I’ve always accepted the received wisdom about men and women and multitasking. Mars and Venus. Men solve problems and work sequentially and logically, women are good at multitasking and some sort of ordered chaos. Or something like that.

Now, as I watch Generation M and the modern workforce, I’m not so sure.

Maybe housewives were the world’s first knowledge workers.

Maybe men did sequential and problem-solving and breadwinnining things because that was their ‘allotted’ place in society, not because their wiring was different.

Maybe women handled multitasking better because they ran the home and you couldn’t run a home with kids like an assembly line, you had to learn to multitask. Not because their wiring was different.

And as women “entered the workforce” some of these lines blurred, and we still tried to believe it was all wiring, but it really wasn’t.

Maybe it was always nurture and not nature, as far as multitasking abilities were concerned.

And now, as Generation M enters the workforce, they don’t care about perceived differences in wiring. In fact they don’t agree that there is a difference in this respect. They already know that it has nothing at all to do with sequential and parallel wiring, it has to do with what they have to do, and how they adapt to that task.

Maybe Generation M multitask because they can. Maybe we could have as well, but we were conditioned, “nurtured”, to believe men couldn’t and women could.

When I look at voluntary organisations and startups, they seem to have got this already. In both cases they did not have assembly line thinking to colour their perceptions, they did not have the luxury of assembly line behaviour, they had to multitask, no choice.

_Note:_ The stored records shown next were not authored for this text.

Simulation summary

With DFT-PBEsol, we obtain for P incorporated on the N sublattice (PN) in Ti4SnSiN2 (space group P-6m2, No. 187) (1 out of 8) a substitutional energy of 2.87 eV.
Calculations on Mg incorporated on the Si sublattice (MgSi) in C40 CrSi2 (1 out of 18) with r2SCAN+rVV10 yield a net magnetic moment of the simulation cell (spin only) of 2 Bohr magnetons and a maximum spin magnetic moment on a single atom of 0.377 Bohr magnetons.
Calculations on a (110)-oriented AuO surface (space group I4_1/a, No. 88) (9.6 Å thick film) with WC yield an E_vac − E_CBM of 6.30 eV.
Calculations on Ba3ZnInGe2 (space group C2/c, No. 15) with DFT-HSE06 yield a calculated E_gap of 0.00 eV.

[r²SCAN+U] MnP4O11 in P21/c: bulk modulus B = 37 GPa
[r²SCAN+rVV10] Sr4Bi2O in I4/mmm, No. 139: bulk modulus B = 43 GPa
[DFT (r2SCAN)] Ti2SnO6 in P-31m, No. 162, no spin: bulk modulus B = 209 GPa
[r²SCAN+U] MnSnF4 in P-1: bulk modulus B = 25 GPa
[DFT (r2SCAN)] NbNi in R-3m, No. 166: bulk modulus B = 209 GPa
[DFT (r2SCAN)] HfTi2N2 in R-3m, No. 166: bulk modulus B = 219 GPa
[DFT (r2SCAN)] Hg3ZnS4 in P-43m: bulk modulus B = 63 GPa
[DFT (r2SCAN)] Fe7Ni3 in P4/mmm, No. 123: bulk modulus B = 183 GPa
[r²SCAN+rVV10] ordered Cd0.8Zn0.2Te in R3m, No. 160: bulk modulus B = 44 GPa
[DFT (r2SCAN)] LaHfCo6B4 in Pmmm, No. 47: bulk modulus B = 217 GPa
[DFT (r2SCAN)] Y2IrGe2 in C2/m: bulk modulus B = 106 GPa
[DFT (r2SCAN)] PdIn2 in Fm-3m, No. 225: bulk modulus B = 90 GPa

First-principles data

| formula | symmetry | system | theory | remark | result |
|---|---|---|---|---|---|
| CuIr₇ | Fm-3m | -3% biaxial strain in the (001) plane, other dimensions held | HISS+SOC | doubtful: the average over energy may be far from the value at the Fermi level itself, and can even change the other way | DOS within ~0.2 eV of EF 0.603 states/eV per atom |
| Hf₂Zr₂Pt₃Au | Amm2 | - | HSE | - | theoretical E_gap 0.00 eV |
| Ta4Co3Ir3Al6 | C2 | - | PBEsol+DMFT | - | theoretical E_gap 0.00 eV |
| V₄Pt₅Pd | P4/mmm | - | r²SCAN | - | mean atomic volume 14.2 Å³/atom |
| PbMgS2 | P3m1 | - | AM05 | - | average electron effective mass 0.48 m₀ |
| Nb₃W₄Mo | I4/mmm | at 5 GPa | SOGGA | - | mean atomic volume 15.8 Å³/atom |
| RuCo2NiGe2 | P3m1 | on the lattice of RuCo2NiSi2 | PBEsol+DMFT | - | max. long-lived d moment (PM state) 0.242 Bohr magnetons; maximum instantaneous local moment of a d shell 1.407 Bohr magnetons; QP mass enhancement 1.548 |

Yes, maybe housewives were the world’s first knowledge workers, working networked and in community, with collaborative filtering and ratings and reviews and recommendations. With constant interruptions and an innate sense of deciding what’s important, very quickly. An innate ability to make mistakes and learn and move on. They had all the practice. They just didn’t have the technology.

Now, with the altered workforce and the entry of Generation M and the availability of relevant technology, maybe we will see multitasking proven as a gender-neutral thing, as it probably was in the first place.

Just maybe.

2 thoughts on “More on multitasking: Thinking about Generation M”

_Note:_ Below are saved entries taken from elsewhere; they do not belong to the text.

Crystal & Space group & Functional & Remark & Direct-transition absorption onset at α = 1 × 10⁴ cm⁻¹ [eV] & Computed onset–gap separation (E_onset − E_gap) [eV] & Direct-transition absorption onset at α = 10 × 10⁴ cm⁻¹ [eV] & Direct optical absorption coefficient α at λ = 589 nm [per μm] & Ideal PCE at 0.5 μm absorber thickness (direct transitions only) [%] \\
\hline
CsH₂SI & Pmma & r²SCAN+rVV10 shifted to the HSE06 gap & - & 4.88 & 0.16 & 5.51 & 0.00 & 0.0 \\
CuCd₂(AsO₄)₂ & P-1 & r²SCAN shifted to the HSE06 gap & - & 3.81 & 0.18 & 4.88 & 0.00 & 0.2 \\
gadolinium oxide (GdO₂) & C2/m & r²SCAN shifted to the HSE06 gap & - & 5.74 & 0.24 & 5.86 & 0.00 & 0.0 \\
Li₃HF₂ & P3m1 & r²SCAN shifted to the HSE06 gap & - & 7.00 & 0.94 & 7.01 & 0.00 & 0.0 \\
TbTm₃(PO₄)₄ & Cm & r²SCAN shifted to the HSE06 gap & 4f levels left out & 8.30 & 0.22 & 8.49 & 0.00 & 0.0 \\
Na₅ClF₄ & C2/m & r²SCAN shifted to the HSE06 gap & - & 6.93 & 0.86 & 7.98 & 0.00 & 0.0 \\
rubidium sodium mercury fluoride (RbNaHgF₆) & P312 & r²SCAN shifted to the HSE06 gap & - & 3.46 & 0.88 & 3.56 & 0.00 & 1.0 \\
Ba₄BiSbO₈ & Cmmm & r²SCAN shifted to the HSE06 gap & - & 3.25 & 0.56 & 3.49 & 0.00 & 2.0 \\
Y2InO4Br & Cmcm & r²SCAN shifted to the HSE06 gap & - & 4.88 & 0.16 & 5.61 & 0.00 & 0.0 \\
scandium aluminum oxide (Sc₃AlO₆) & Cmc2₁ & r²SCAN shifted to the HSE06 gap & - & 6.14 & 0.15 & 6.34 & 0.00 & 0.0 \\
C10H11NO4S & P-1 & r²SCAN+rVV10 shifted to the HSE06 gap & - & 3.37 & 0.28 & 4.03 & 0.00 & 1.4 \\
GdBi₃O₄Br₄ & P4mm & r²SCAN+rVV10 shifted to the HSE06 gap & - & 3.82 & 0.90 & 4.32 & 0.00 & 0.4 \\
C₇H₄N₂O₂ & P2₁2₁2₁ & r²SCAN+rVV10 shifted to the HSE06 gap & - & 3.74 & 0.00 & 3.75 & 0.00 & 0.4 \\
lanthanum tantalum oxide (La₃TaO₇) & Cmmm & r²SCAN shifted to the HSE06 gap & - & 5.40 & 0.29 & 5.64 & 0.00 & 0.0 \\
Ba2CuO2I & P21/m & r²SCAN+rVV10 shifted to the HSE06 gap & - & 4.00 & 0.10 & 4.70 & 0.00 & 0.0 \\
BaSrGeS₄ & P2₁/m & r²SCAN+rVV10 shifted to the HSE06 gap & - & 3.65 & 0.11 & 4.46 & 0.00 & 0.6 \\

  1. Old entry, but the observation is still relevant, almost timeless.

    Should we call housewives “domestic engineers”, or “domestic knowledge engineers”?

    BTW, what does the tag “four pillars” represent?

    Cheers!

  2. If I had to choose, I would go for domestic engineers. I think they engineer the home and not its knowledge.

    Four Pillars shows how lazy I’ve become, the tag is meant to represent a connection with Search, Syndication, Fulfilment and Conversation, my original “four pillars of enterprise architecture”. It’s the default, and should not have been applied to this post. I have yet to go through all my posts changing the tags to something more meaningful, but I will sometime soon.